• Exercise objective: According to the text on prototype 3, what is the name of the new directory that running the run.sh script creates?

• Document text:
BEGIN
The newest results for prototype 3 can be found in the results_prototype3 directory. The results are as follows
results_prototype3/report.pdf: The group report for the current prototype.
results_prototype3/jordan/: Runfiles and trec eval stats for each of Jordan's methods
results_prototype3/kevin/: Trec eval stats and run files for Kevin's methods.
results_prototype3/bindu/: Trec eval stats and run files for Bindu's methods.
results_prototype3/public_test/ Compressed run files for runs on benchmark_kY1_public_query test data. These are the ones we want evaluated.
Because of the balooning size of the precompiled jar, it is no longer being tracked on GitHub. You can find a precompiled version of prototype 3's program on the server at: /trec_data/team_1/program.jar
You may also compile the jar directly from the source code in this repository by entering the following command, or by running ./compile.sh while in the project directory:
mvn clean compile assembly:single
This will create a jar file in the target/ directory (which can be used instead of program.jar).
The compiled jar file contains subcommands for querying, indexing, and other relevant functions. If you are just interested in running our methods, you can call the run.sh script and pass as an argument the jar file obtained during the installation step. For example:
./run.sh /trec_data/team_1/program.jar
or using the assembled jar:
./run.sh target/DataSciene_FinalProject-0.3.0-SNAPSHOT-jar-with-dependencies.jar
This will create a new directory called method_results. Each subdirectory inside of method_results contains the results of a particular method. This includes a run file and the output of trec_eval -c
Note that this run.sh script depends on files (such as our Lucene index) that are stored in /trec_eval on the server. If you are not running this on the server you will need to change the filepaths to point to the correct files (descriptions of the filepaths are in the comments of the run.sh script).
END
• Input data:
BEGIN
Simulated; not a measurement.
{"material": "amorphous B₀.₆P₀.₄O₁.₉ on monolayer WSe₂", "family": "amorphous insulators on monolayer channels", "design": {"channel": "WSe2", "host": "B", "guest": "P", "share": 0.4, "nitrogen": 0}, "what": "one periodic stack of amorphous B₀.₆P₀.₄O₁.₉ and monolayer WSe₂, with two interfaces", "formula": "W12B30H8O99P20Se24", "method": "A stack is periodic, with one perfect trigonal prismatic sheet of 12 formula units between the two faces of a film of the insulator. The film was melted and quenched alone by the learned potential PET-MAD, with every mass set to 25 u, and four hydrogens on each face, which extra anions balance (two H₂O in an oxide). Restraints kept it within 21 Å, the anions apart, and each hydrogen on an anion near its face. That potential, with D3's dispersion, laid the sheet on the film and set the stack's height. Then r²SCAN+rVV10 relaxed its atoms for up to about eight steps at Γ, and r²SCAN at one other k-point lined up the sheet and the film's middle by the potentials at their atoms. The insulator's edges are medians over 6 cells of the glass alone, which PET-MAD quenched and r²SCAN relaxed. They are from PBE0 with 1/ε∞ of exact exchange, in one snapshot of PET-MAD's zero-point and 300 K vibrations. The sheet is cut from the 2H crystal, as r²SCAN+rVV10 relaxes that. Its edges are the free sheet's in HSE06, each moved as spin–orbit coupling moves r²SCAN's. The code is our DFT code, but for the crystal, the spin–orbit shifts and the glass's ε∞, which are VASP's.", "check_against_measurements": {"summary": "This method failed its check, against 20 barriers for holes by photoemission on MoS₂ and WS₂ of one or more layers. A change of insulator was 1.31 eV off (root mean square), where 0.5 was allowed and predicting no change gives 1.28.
END
• Solved problem: method_results